Thursday, June 22, 2006

Ghana 2 USA 1

I knew we were in trouble when Ghana lined up Malcolm-Jamal Warner at striker. He was wearing his post-Theo Huxtable dreadlocks, but he wasn't fooling me.

Star power was what The US team sorely lacked during this World Cup. Landon Donovan and DaMarcus Beasley, who showed so much youth and promise in 2002, were not up to the task four years later. Save one play, Beasley was completely useless. Donovan showed flashes of brilliance, which made his overall lack of impact that much more maddening.

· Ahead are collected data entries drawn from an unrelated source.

Machine-learning estimates, not calculations

1. R-3m NaScO2(0001) on Cmcm BaPdS2(110): ML-estimated r²SCAN+rVV10 work of separation 1.09 J/m2
2. Sc$_{5}$Ge$_{3}$ (0001)/CaGe$_{2}$O$_{5}$ (010) interface: ML-estimated r²SCAN+rVV10 (remark: this method failed a lab check: work of separation) work of separation 1.62 J/m2
3. NbO (100)/BaO (100) interface: ML-estimated r²SCAN+rVV10 (remark: this method failed a lab check: work of separation) work of separation 1.5 J/m2
4. Ag (111)/Li$_{2}$SiO$_{3}$ (100) interface: ML-estimated r²SCAN+rVV10 (remark: this method failed a lab check: a work of adhesion's change between two substrates) work of separation 0.41 J/m2
5. Cd (0001)/YSi (010) interface: ML-estimated r²SCAN+rVV10 work of separation 1.54 J/m2
6. Cr$_{2}$AlC (0001)/Ti (10$\bar{1}$1) interface: ML-estimated r²SCAN+rVV10 work of separation 5.13 J/m2
7. CuInS$_{2}$ (110)/Se (10$\bar{1}$0) interface: ML-estimated r²SCAN+rVV10 work of separation 0.29 J/m2
8. TiN (100)/CdTe (110) interface: ML-estimated r²SCAN+rVV10 (remark: this method failed a lab check: work of separation) work of separation 0.43 J/m2
9. Dy (0001)/MnPd (110) interface: ML-estimated r²SCAN+rVV10 work of separation 3.2 J/m2
10. Nb$_{3}$B$_{2}$ (110)/Ho$_{2}$O$_{2}$Se (0001) interface: ML-estimated r²SCAN+rVV10 (remark: this method failed a lab check: work of separation) work of separation 2.24 J/m2
11. NbIr$_{3}$ (110)/LiZn (111) interface: ML-estimated r²SCAN+rVV10 work of separation 3.88 J/m2
12. Hf$_{3}$Ge$_{2}$ (110)/Ta$_{5}$Si$_{3}$ (110) interface: ML-estimated r²SCAN+rVV10 work of separation 4.44 J/m2
13. I4/mmm Gd2BiO2(103) on Fm-3m CaF2(110): ML-estimated r²SCAN+rVV10 (remark: this method failed a lab check: work of separation) work of separation 0.86 J/m2
14. CoSi (100)/Ta$_{3}$B$_{2}$ (110) interface: ML-estimated r²SCAN+rVV10 work of separation 4.4 J/m2
15. ZrSiS (001)/MgV$_{2}$O$_{6}$ (001) interface: ML-estimated r²SCAN+rVV10 (remark: this method failed a lab check: work of separation) work of separation 0.4 J/m2
16. Cmcm BaPd(010) on P42/mnm MgTa2O6(100): ML-estimated r²SCAN+rVV10 (remark: this method failed a lab check: work of separation) work of separation 1 J/m2
17. I-43m Ca4Al6O13(100) on R-3m AgScO2(01-12): ML-estimated r²SCAN+rVV10 work of separation 1.18 J/m2
18. ZrPtGe (101)/Ni (110) interface: ML-estimated r²SCAN+rVV10 work of separation 3.72 J/m2
19. MnPd (101)/Sb$_{2}$Se$_{3}$ (101) interface: ML-estimated r²SCAN+rVV10 (remark: this method failed a lab check: work of separation) work of separation 1.82 J/m2
20. Im-3m W(100) on I4/mcm Zr2Ni(101): ML-estimated r²SCAN+rVV10 work of separation 5.17 J/m2
21. P42/mnm MoO2(101) on Pm-3m TbMg(110): ML-estimated r²SCAN+rVV10 work of separation 3.62 J/m2
22. Pt$_{2}$Ge$_{3}$ (100)/MoSi$_{2}$ (101) interface: ML-estimated r²SCAN+rVV10 work of separation 2.95 J/m2
23. Pm-3m LaPd3(110) on Ibam Ba2ZnAs2(110): ML-estimated r²SCAN+rVV10 (remark: this method failed a lab check: work of separation) work of separation 1.57 J/m2
24. Zr (10$\bar{1}$0)/IrO$_{2}$ (101) interface: ML-estimated r²SCAN+rVV10 work of separation 6.51 J/m2
25. Ca$_{2}$Ge (100)/HgCdTe$_{2}$ (001) [zincblende (100)] interface: ML-estimated r²SCAN+rVV10 work of separation 1.28 J/m2
26. P63/mmc Co(10-10) on P21/c MoO2(010): ML-estimated r²SCAN+rVV10 work of separation 1.97 J/m2
27. SrZnF$_{4}$ (101)/MgAl$_{2}$C$_{2}$ (10$\bar{1}$1) interface: ML-estimated r²SCAN+rVV10 work of separation 1.72 J/m2
28. Ti$_{4}$O$_{5}$ (101)/LiGa (111) interface: ML-estimated r²SCAN+rVV10 work of separation 2.25 J/m2
29. Os (10$\bar{1}$1)/CaCO$_{3}$ (10$\bar{1}$4) interface: ML-estimated r²SCAN+rVV10 (remark: this method failed a lab check: work of separation) work of separation 0.91 J/m2
30. TiS$_{2}$ (0001)/InN (10$\bar{1}$0) interface: ML-estimated r²SCAN+rVV10 work of separation 0.77 J/m2
31. Sn (110)/YIr$_{2}$ (110) interface: ML-estimated r²SCAN+rVV10 work of separation 3.09 J/m2
32. Cmcm YGe3(010) on Pm-3m ErMg(110): ML-estimated r²SCAN+rVV10 work of separation 2.9 J/m2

Calculated results with some random noise added

formula & system & method & migration enthalpy (in all three dimensions) [eV] \\
\hline
bixbyite Y2O3 & Al in interstitial configuration in charge state +3 & approximate r2SCAN & 2.01 \\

Estimated by a model fitted to DFT

Calculations on P-6m2 NbN(10-11) on I4/mmm SrGa4(101) with ML-predicted r2SCAN+rVV10 yield a work of interfacial separation of 2.66 J/m2.

Calculations on cubic YIr₂(111) on top of hexagonal NbSe₂(0001) with ML-predicted r2SCAN+rVV10 yield a work of interfacial separation of 2.4 J/m2.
Estimated by a model fitted to DFT

* 4H-SiC, vanadium at the carbon position next to a vacancy on the silicon sublattice: surrogate hybrid DFT (HSE06) (remark: shallow levels aren't counted) E(−/2−) - E<sub>VBM</sub> 2.3 eV
* diamond, nearest-neighbor pair of a Cu atom at an interstitial site and H at a C site: ML-HSE06 (remark: shallow levels aren't counted) position of the 0/-2 level above the VBM 2.97 eV
* monoclinic HfO2, complex of arsenic at a hafnium site and silicon on the hafnium site: surrogate HSE06 (remark: shallow levels aren't counted) ε(-3/-4) above the valence band maximum 5.18 eV
* wurtzite GaN, W on the Ga sublattice paired with Fe substituting for Ga at nearest-neighbour distance: ML-estimated HSE06 (remark: shallow levels aren't counted) E(+2/+1) − E_VBM 1.84 eV
* silicon, H_i-Ni_i pair: ML-estimated HSE06 (remark: shallow levels aren't counted) +1/-1 charge-state transition energy above the VBM 0.63 eV
* hexagonal La2O3, Sr occupying one La site and the Te-on-O substitution on neighbouring sites: estimated HSE06 (remark: shallow levels aren't counted) transition level above valence band (+1/-1) 2.08 eV
* β-Ga2O3, 1NN complex of the C_O substitutional defect with Fe on the Ga sublattice: surrogate HSE06 (remark: shallow levels aren't counted) ε(+3/0) referenced to the valence band edge 2.5 eV
* Hf0.5Zr0.5O2 in hafnia's polar orthorhombic form, with Hf and Zr in alternate (001) planes, vacant Zr site and N occupying one O site on neighbouring sites: surrogate HSE06 (remark: shallow levels aren't counted) +3/+1 thermodynamic level (from VBM) 1.88 eV
* sapphire (Al2O3), Li-on-Al substitution next to a single Fe atom replacing Al: ML-HSE06 (remark: shallow levels aren't counted) transition level above valence band (-2/-3) 5.35 eV
* bixbyite In2O3, Al_In substitutional defect directly beside Y occupying one In site: surrogate HSE06 (remark: shallow levels aren't counted) ε(+1/0) above the valence band maximum 0.51 eV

There will be a lot of focus on the penalty kick awarded to Ghana in the 45th minute. Yes, it was about the worst call I've ever seen in any sport. It made the famous
Denkinger blown call in the 1985 World Series look like a bang-bang play. If Ghana converting that penalty didn't forever put a stake in the heart of the concept of a "Soccer God" nothing will.

But we needed to win the match, not tie it. Some will argue* it changed the complexion of the game. It may well have. Unfortunately, we never showed enough offense during The Cup to be able to assume we had another goal in us.

Although it does highlight the disproportionate effect the refs have on a soccer match. When there are only three goals scored in a game, and one is gift from the ref, you have a problem -- an all too common problem.

The US team goes home having underachieved. We were never threat to win it all, but we were good enough for the second round and didn't reach it. 2002 was a great success, and 2006 was a moderate failure.

Here's hoping we get some creative, attacking players in 2010 and finally give the world the shock US soccer has been gunning for, for what has become a couple decades.


*Coach Arena and most of the analysts say the penalty kick was the key play in the match, although they also all admit it was the US team and good competition that ultimately did the US team in.